Council Chair Joins Celebration of Record Salmon Return

Council Chair Bill Bradbury joined representatives of federal dam operators, tribes, and other river users today in celebrating the huge return of salmon to the Columbia River in 2014 — a record return of sockeye and near record returns of fall Chinook and coho.

The total count at Bonneville Dam is expected to be about 2.3 million fish by the end of the year, exceeding the previous record of 2.1 million in 2011. Bonneville is the first place where fish can be counted as they return from the ocean. Counting began there in 1938 when the dam was completed.

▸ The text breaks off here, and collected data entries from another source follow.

First-principles data

| Compound | Space group | Case | Functional | Remark | Result |
|---|---|---|---|---|---|
| amorphous In-Ga-Zn oxide (In:Ga:Zn = 3:1:2) | - | O atom (bonded to 2 In and 1 Ga; 2.92 Å from the defect) at an O vacancy holding one H (charge +1; as H on metal; the missing O was bonded to 2 In, 1 Ga and 1 Zn; nearest metals Zn at 1.8 Å, In at 2.0 Å, In at 2.1 Å, Ga at 2.8 Å and Ga at 3.5 Å) | r2SCAN meta-GGA | not checked against measurements; a learned potential made the glass; without the cell's charged background, about 0.2 eV higher per unit of positive charge; with the core hole its sign may differ | initial-state chemical shift of the O 1s binding energy from its mean in the defect-free film 0.56 eV; defect-induced initial-state shift in the O 1s binding energy of the same atom 0.05 eV |
| beta-Ga$_2$O$_3$ | - | P substituting for O, lowest-energy configuration for each charge state | HSE06 hybrid DFT | its two charges lie on unlike sites or axes; not checked against measurements | Fermi level above E$_V$ at which the stable charge state changes between +1 and -1, for a hydrostatic volume change of -1.5% 3.149 eV; Fermi level above E$_V$ at which the stable charge state changes between +1 and -1, for a hydrostatic volume change of +1.5% 3.163 eV; defect level E(+1/-1) − E$_v$, (001) biaxial strain of -2% 2.888 eV; defect level E(+1/-1) − E$_v$, (001) biaxial strain of +2% 3.334 eV; (+1/-1) charge transition level above the VBM at -1% strain under uniaxial stress along [100] 3.088 eV; (+1/-1) charge transition level above the VBM at +1% strain under uniaxial stress along [100] 3.218 eV |
| aqueous reaction Si(OH)$_3$-NHSiH$_3$ + NH$_2$O⁻ (Si–N scission, SiN_x cluster model) | - | associative pathway, 3 additional explicit waters, etchant concentration 1 mol/L | ωB97M-V/SMD//B3LYP-D4 | this method missed its lab check | electronic energy of the entrance-channel complex relative to the separated-reactant asymptote -89.6 kJ mol⁻¹; electronic energy of transition state 1 (silicon–oxygen bond formation) referenced to the infinitely separated reactants -51.9 kJ mol⁻¹; ΔE$_{elec}$ of the first intermediate (adduct) vs. separated reactants -82.0 kJ mol⁻¹; E$_{el}$(TS2, H transfer) − E$_{el}$(separated reactants) -37.5 kJ mol⁻¹; INT2 (adduct) electronic energy relative to infinitely separated reactants -44.2 kJ mol⁻¹; electronic energy of TS3 (Si–N bond cleavage and H transfer) relative to separated reactants -42.3 kJ mol⁻¹ |
| interstitial F at the asymmetric 52.2° grain boundary (3 -4 0)/(2 -11 10) (Σ75) in bcc Mo | - | site ranked 16 of 129 from the most stable by a learned potential, 0.67 solute atoms per nm² | DFT (PBEsol) | not checked against measurements | solute energy relative to that at its most favourable site in bulk Mo (negative values indicate a segregation tendency) -2.48 eV |
| pristine ($\bar{1}$11) facet of m-HfO$_2$ | - | F atom (in F5Mo; bonded to Mo; one of 3 alike) of reacted MoF6 (split into F5Mo (on Hf and O) and F (on Hf)), θ = 0.76 nm⁻² | r2SCAN ΔSCF on r2SCAN+rVV10 geometries | not checked against measurements; other products may be lower | F 1s CLS in the initial-state approximation, relative to F bonded to Mo in isolated MoF$_6$ molecules -1.28 eV |
| amorphous In-Ga-Zn-O (In:Ga:Zn = 2:2:1) | - | Zn atom (bonded to 4 O at 1.93 to 2.15 Å), defect-free, melt-quenched sample 7 | HSE06 on r2SCAN geometries | such values missed their lab check; a learned potential made the glass | C_Q(⁶⁷Zn) 23.7 MHz |
| α-cristobalite SiO$_2$(101) slab bearing 4.9 single silanols (≡Si-OH) per square nanometer of surface | - | band of the Hf-N stretch of N bonded to two C and Hf (mixed with the rock of CH3 bonded to N; one mode per cell) at the reacting site after the step O-H* + HfCp(NMe2)3 → O-Hf(C5H5)(NMe2)2* + HNMe2, supercell cross-section 1.6 nm² | DFT (PBEsol) | the product may have lower forms | avg. bond length (stretching bonds) 2.006 Å |
| Ge | - | substitutional Be impurity, q = -2, defect density 1×10²⁰ cm⁻³, RTA at 300 K, without phonon-carrier scattering | PBEsol (partly with r2SCAN force constants) + T-matrix and Boltzmann transport | the same calculation in r2SCAN missed its lab check on dopants that give free carriers; from a small supercell, whose images affect the defect strongly; the host's gap nearly or wholly closes in this functional | vibrational frequency below which modes carry 50% of the phonon heat flux 1.1 THz; phonon mean free path Λ corresponding to a normalized cumulative thermal conductivity of 50% 610 nm |
| gaseous BMe(NH2) | - | name: amido(methyl)boron | PBE0-D3(BJ)//ωB97X-D3(BJ) | not checked against measurements | vertical IP 7.54 eV; ionization energy (adiabatic) 6.16 eV |
| gaseous RuO | - | - | ωB97M-V//PBE0-D3(BJ) | spin-orbit coupling is treated only roughly | spin multiplicity of the ground state 5 |
| Si$_{44}$N$_{62}$H$_{26}$ model of a-SiN:H with 20% hydrogen content | - | reaction Si-N + H2 → Si-H + H-N of one molecule with one Si-N bond, for the bond with the lowest-energy transition state found | PBE0-D3(BJ) on r2SCAN+rVV10 geometries | barely checked against measurements; the glass is a bond-switching model; probably about 0.2 eV too low, to judge by coupled cluster on molecules; the attacked bond doesn't fully break | activation energy relative to the molecule's lowest-energy state next to the bond 1.11 eV |
| a-InGaZnO$_4$ (cooling rate 3 K/ps) | - | Zn atom (neighbours O at 1.91, 1.94, 2.09, 2.17 and 2.29 Å; nearest metal Ga at 2.95 Å; 4.87 Å from the defect) at an O vacancy holding one H (charge 0; as H on metal; the missing O was bonded to 1 In, 1 Ga and 2 Zn; nearest metals Ga at 1.8 Å, Zn at 2.1 Å, In at 2.4 Å, Zn at 2.5 Å and Ga at 3.5 Å) | HSE06 on r2SCAN geometries | a learned potential made the glass; it may ionize in a larger cell; this form is never the stable one in HSE06 | N$_s$↑ − N$_s$↓ in the atom's PAW sphere 0.004 electrons; spin-up minus spin-down p occupancy of the atom's PAW sphere 0.003 electrons; d spin density integrated over the atom's PAW sphere 0.001 electrons |
| cyclo[C(CH$_2$CH$_3$)CH$_2$CH$_2$CHCH](ads) on Ir(111) | - | - | RPBE//rev-vdW-DF2 | the same calculation in rev-vdW-DF2 missed its lab check | formation energy w.r.t. CH$_4$(g) + H$_2$(g) 7.33 eV |
| gaseous ReF2 | - | name: rhenium difluoride | B2GP-PLYP-D3(BJ)//ωB97X-D3(BJ) | - | change in electronic energy from sextet to quartet 0.43 eV |
| SiO$_2$ glass with six Si atoms per OH group (represented by Si$_{36}$O$_{75}$H$_6$) | - | one Ne atom, at the saddle point of the hop through one cell's limiting aperture, a ring window of 12 Si and 12 O atoms, centered 2.45 Å from the closest atom of the undeformed glass, nearest contact Ne–O 2.58 Å | r2SCAN+rVV10 | the glass is a bond-switching model | q$_{Bader}$(Ne) -0.02 e; maximum atomic displacement of the glass 0.13 Å; deformation energy of the glass 0.03 eV |
| Mg1 O1 | - | oxygen–magnesium divacancy, charge -1, spin 1/2, about C4v symmetry, nucleus: O with 6 Mg at 2.09 to 2.13 Å, 3.66 Å from the atom with the most spin, mean of 4 alike | r2SCAN on HSE06 geometries | - | ¹⁷O quadrupole coupling constant -0.60 MHz; Voronoi spin population of the atom 0.019 electrons |
| CsCl-type IrAl(110) with surface roughness modeled by 0.5 monolayer of host atoms added at random lattice positions | - | ensemble average over 2 supercells, each 101 Å² in surface area | PBEsol + Boltzmann transport | the same calculation in r2SCAN missed its lab check on pure metals; a wider cell would probably scatter more | degree of diffuse electron scattering, 1 - p (0 when purely specular) 0.487; surface-scattering contribution to the resistivity–thickness product per surface, thick-film limit, averaged over current directions 19.90 μΩ cm nm; excess resistivity × film thickness per surface, thick-film limit, for current flow along [001] 18.97 μΩ cm nm; excess resistivity × film thickness per surface, thick-film limit, for current flow along [1$\bar{1}$0] 20.76 μΩ cm nm |
| Ru(0001) (clean surface) | - | C atom (bonded to O and Ru, and to 3 Ru of the surface; one of 3 alike) of intact adsorbed tricarbonyl(2,3-dimethylbutadiene)ruthenium, θ = 0.99 nm⁻² | r2SCAN ΔSCF on r2SCAN+rVV10 geometries | its lab check passed, but had no case like this; at best metastable, as a reacted form is lower | C 1s core-level binding energy (CLBE, Fermi-level reference, aligned to one measured peak) 285.35 eV |
| amorphous In-Ga-Zn oxide (In:Ga:Zn = 3:2:1) | - | In atom (neighbours O at 2.16, 2.21, 2.23, 2.24 and 2.37 Å; H at 1.87 Å; nearest metal Ga at 3.12 Å; 1.87 Å from the defect) at interstitial H (charge -1; as H on metal; nearest metals In at 1.9 Å, In at 2.0 Å, Ga at 2.8 Å, Ga at 3.0 Å and In at 3.5 Å) | LAK ΔSCF on r2SCAN geometries | not checked against measurements; a learned potential made the glass; the structure isn't a minimum in HSE06; usually not the lowest form at this charge; without the cell's charged background, about 0.2 eV higher per unit of positive charge | In 3d core-level binding energy shift relative to the In average in the defect-free film 0.07 eV |
| sublimation Ga2(C5H9O2)2(Et)4(s) → Ga2(C5H9O2)2(Et)4(g) (C5H9O2 has SMILES [O-]CC1CCCO1) | - | P21/c molecular solid, 4 f.u. in each primitive cell, hypothetical packing borrowed from the analogous aluminum compound | r2SCAN+rVV10//rev-vdW-DF2 | the same calculation in rev-vdW-DF2 missed its lab check on differences between like compounds | magnitude of the static lattice energy (vibrations neglected) 140.0 kJ mol⁻¹; enthalpy of sublimation at 298 K, estimated as the static sublimation energy minus 2RT 135.0 kJ mol⁻¹ |
| Si DB (back bonds: 2 Ge, 1 O) near the HfO$_2$/SiO$_2$/Si$_{0.75}$Ge$_{0.25}$(001) interface (Si$_{0.75}$Ge$_{0.25}$ pseudomorphic to Si) | - | 0.4 Å into the Si0.75Ge0.25 from interface 4, the lower (001) face of Si0.75Ge0.25 against SiO2, total charge 0, reaction: Si• + H2 → Si-H + H | r2SCAN meta-GGA | one path at one site in one model; the released atom ends up bonded, not free; the same calculation in HSE06 missed its lab check | initial-state energy relative to the isolated neutral dangling bond and gas-phase H$_2$ -0.18 eV; apparent reaction barrier measured from the isolated neutral dangling bond and gaseous H$_2$ 0.81 eV; ΔE$_{rxn}$ (separated reactants → separated products) 1.01 eV |
| Ga1 N1 | - | N vacancy paired with S substituting for N, charge 0, atom: Ga with 2 N at 1.96 to 1.97 Å, 1 S at 2.40 Å and 1 Ga at 2.47 Å, 1.7 Å from the defect | r2SCAN meta-GGA | - | QTAIM atomic charge of Ga in the ground state 0.94 e; shift in the QTAIM atomic charge of Ga from its value in the defect-free crystal -0.67 e |
| unimolecular decomposition of GaCl$_2$I(g) to GaClI(g) and Cl(g) | - | - | ωB97M-V//ωB97X-D3(BJ) | not checked against measurements | bond cleavage energy at 0 K 4.02 eV |
| CO$_2$/Cu$_2$O(111), clean surface | - | non-dissociative adsorption, θ = 0.81 nm⁻² | r2SCAN+rVV10 | distant slab atoms move, so it may depend on the cell's size; the surface is metastable, as it has a lower form | d$_{min}$(O_ads-Cu_surf) 2.12 Å; maximum change in C–O bond length upon adsorption 0.013 Å |
| CH$_2$OH* → CH$_2$* + OH* on Ru/Si-terminated RuSi(110) with the CsCl structure | - | - | harmonic transition-state theory on optB88-vdW//rev-vdW-DF2 | the same calculation in rev-vdW-DF2 missed its lab check on barriers | log10(k$_f$/s⁻¹) at 200 °C 10.9; log10(k$_f$/s⁻¹) at 300 °C 11.3; log10(k$_f$/s⁻¹) at 400 °C 11.5; lg(k$_{rev}$/s⁻¹) at 300 °C, site-normalised, unit coverages 4.8 |
| Er-substituted wurtzite GaN (41.7% cation-site substitution) | - | zero external stress, random alloy modelled by one Ga$_{28}$Er$_{20}$N$_{48}$ SQS, no domain walls | DFT-LDA | not checked against measurements | stiffness tensor element c$_{11}$ 230 GPa; stiffness tensor element c$_{12}$ 130 GPa; stiffness tensor element c$_{13}$ 125 GPa; stiffness tensor element c$_{33}$ 192 GPa; stiffness tensor element c$_{44}$ 60 GPa |
| bilayer of WSSe (Se-W-S from the bottom) on MoSSe (S-Mo-Se from the bottom) midway between AbA BcB and AbA CaC stacking | - | stacking sequence read from the bottom up, capital letters denote anions, lattice-matched by strain | HSE06-D3(BJ) on r2SCAN+rVV10 geometries | not checked against measurements; sensitive to the layer spacing, which this method didn't relax | total energy minus that of the AbA BcB stacking sequence 25.11 meV per unit cell |
| polar orthorhombic (Pca21) Hf0.5Zr0.5O2 with Al on 6.25% of the cation sites and compensating vacancies on 1.56% of the O sites | - | (001) film at -3% biaxial strain, one quasi-random Hf15Zr15Al2O63 cell, uniform polarization reversal through the tetragonal structure | DFT-LDA | the same calculation in r2SCAN+rVV10 missed its lab check; real films switch at far lower fields | intrinsic E$_c$ from the steepest slope of the path (forward) 9.8 MV/cm; intrinsic coercive field from the maximum slope of the switching path, backward 8.7 MV/cm |
| gas-phase reaction B(NEtMe)3 + H2S → B(NEtMe)2(SH) + HNEtMe | - | - | r2SCAN-D4//PBE0-D3(BJ) | not checked against measurements | reaction enthalpy change, ΔH$_{rxn}$ (298 K) 17.1 kJ mol⁻¹ |
| tetragonal SrTiO3 | I4/mcm | Mg on Ti's site, charge -1, spin 1/2, about C1 symmetry, nucleus: Sr with 12 O at 2.61 to 2.92 Å, 2.61 Å from the atom with the most spin | HSE06 hybrid DFT | this charge is never the stable one; some of the distortion may be the host's own; the isotropic part lacks core polarization | ⁸⁷Sr principal hyperfine coupling constant of smallest magnitude 4.24 MHz; intermediate-magnitude principal value of the ⁸⁷Sr hyperfine tensor 5.00 MHz; ⁸⁷Sr A-tensor principal value A$_3$ (ordered by increasing magnitude) 5.48 MHz |
| FSG dielectric (SiOF) with [F] = 7 at.% (Si$_{36}$F$_8$O$_{68}$) | - | reaction Si-F + NH3 → Si-NH2 + HF of one molecule with one Si-F bond, at one 1.58 Å Si–F bond selected for a low product energy, attacked Si coordinated by 1 F and 3 O, leaving F by 1 Si | PBE0-D3(BJ) on r2SCAN+rVV10 geometries | the same calculation in r2SCAN+rVV10 missed its lab check on reaction energies; the glass is a bond-switching model | ΔE$_{rxn}$ (vs. free molecule + empty glass, by-product removed to the gas phase, negative = favourable) 0.59 eV |
| pristine ($\bar{1}$11) facet of m-ZrO$_2$ | - | reacted H2O (split into OH (on Zr) and H (on O)), θ = 0.75 nm⁻² | r2SCAN on r2SCAN+rVV10 geometries | other products may be lower | change in vacuum level on adsorption (after minus before) -0.05 eV |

“Salmon runs are cyclical and their success or failure depends on so many factors, every single year,” Bradbury said. “Some of those factors, like ocean conditions, are beyond our control. But many are not, and they are critically important to salmon survival. Through our Columbia River Basin Fish and Wildlife Program, we are working to improve conditions for salmon in the places we can impact — connecting areas of good habitat, removing fish-passage barriers, improving water quality, and carefully using hatcheries with our tribal and state partners to boost depleted stocks and, over time, rebuild naturally spawning runs. In short, we are working to provide a welcoming place for the salmon to come home to."

The leaders assembled in the visitor center on the Washington side of the dam today also celebrated the collaboration that is helping boost the number of salmon returning to the river and its tributaries. According to the speakers, who represented the U.S. Army Corps of Engineers, Bonneville Power Administration, Columbia River Inter-Tribal Fish Commission, NOAA Fisheries, Northwest RiverPartners, and the Council, the strong collaboration continues to improve habitat and future prospects for many species, including those listed under the Endangered Species Act.

“We who enjoy the benefits of the largest hydropower system in the nation responsibly pay to mitigate the damage it does to fish and wildlife through the Council’s fish and wildlife program, the largest of its kind in the nation,” Bradbury said. “The impressive 2014 runs demonstrate the incredible resiliency of salmon and give us hope that our collaborative efforts to improve salmon habitat and build up salmon runs will be successful in the long run.”